A Pentagon report confirms the construction of a 100-home enclave and another of 60 houses by China well within Arunachal. As part of its deception warfare at the LAC, China has been constructing “dual-use” border villages and installations, where civilian settlements are being upgraded to military enclaves and civilian airfields are being converted into PLA Air Force bases.

India fears that China’s intrusions are an indicator of what it views as “salami slicing,” whereby Beijing seeks to scythe through Indian, and neighboring Bhutanese, territory with the intent of redrawing the LAC. Ruling Bharatiya Janata Party Member of Parliament Tapir Gao said, “I want to tell media houses in the country that there is no coverage of the extent to which China has captured Indian territory [in Arunachal Pradesh].”

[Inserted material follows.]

Formula, Case, Method, Density of states within about 0.2 eV of the Fermi energy [states/eV per atom], Near-EF spin polarization [%], Maximum local spin moment [μB]
HfVS4, "two-dimensional (2D) nanosheet, biaxially strained in plane by +1%", MS2, 0.243, 88.11, 1.103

Despite three previous border agreements, Beijing disputes most demarcations with India. In 2017, it had a seventy-three-day standoff with India at the India-China-Bhutan tri-junction of Doklam—the most critical in decades.

In another act of aggression last year, over 100 PLA soldiers and fifty-five horses intruded over five kilometers into Indian territory and demolished infrastructure, including a bridge, at Barahoti in the Himalayan state of Uttarakhand, which has not been a major border flashpoint in years. They returned to base before they could be confronted.

China has also been systematically encroaching into picturesque Bhutan, with satellite images showing fully-developed Chinese villages well within the world’s only Buddhist kingdom. One such settlement, nine kilometers from the Doklam tri-junction, could provide China access to Bhutan’s key Jhampari Ridge, from where PLA troops could outflank Indian defenses in adjoining Sikkim. Jhampari Ridge would also bring the Siliguri Corridor in the Indian state of West Bengal within PLA artillery range. India considers the sixty-kilometer long and twenty-two-kilometer wide corridor highly strategic because it borders Bhutan, Nepal, and Bangladesh and connects its eight north-eastern states, including Arunachal, with the rest of the country.

Some 200 PLA soldiers also reportedly crossed the LAC in Arunachal’s Tawang area last year to target Indian defenses but turned back without any scuffle. Tawang is particularly contentious for the Chinese, for it was in this town that the 14th Dalai Lama found initial refuge in India after having dodged the Chinese Army on his flight from Tibet’s provincial capital Lhasa in 1959. China has always resented India’s decision to provide sanctuary to the Dalai Lama, whom it does not recognize as the spiritual leader of Tibetan Buddhism.

India nonetheless realizes that while the United States regards it as a vital strategic partner, Washington has not been proactive either politically or militarily in addressing Beijing’s military posturing on its land borders with India. India alone must manage to stand its ground against Chinese aggression.

While Washington is mandated to defend Taiwan, it is clearly not inclined to provide “boots on the ground” support for India, nor does it seek to establish any military bases in or around the country as a counterpoint to Chinese hegemony.

It is this situation that emboldens the People’s Republic of China in its transgressions against India.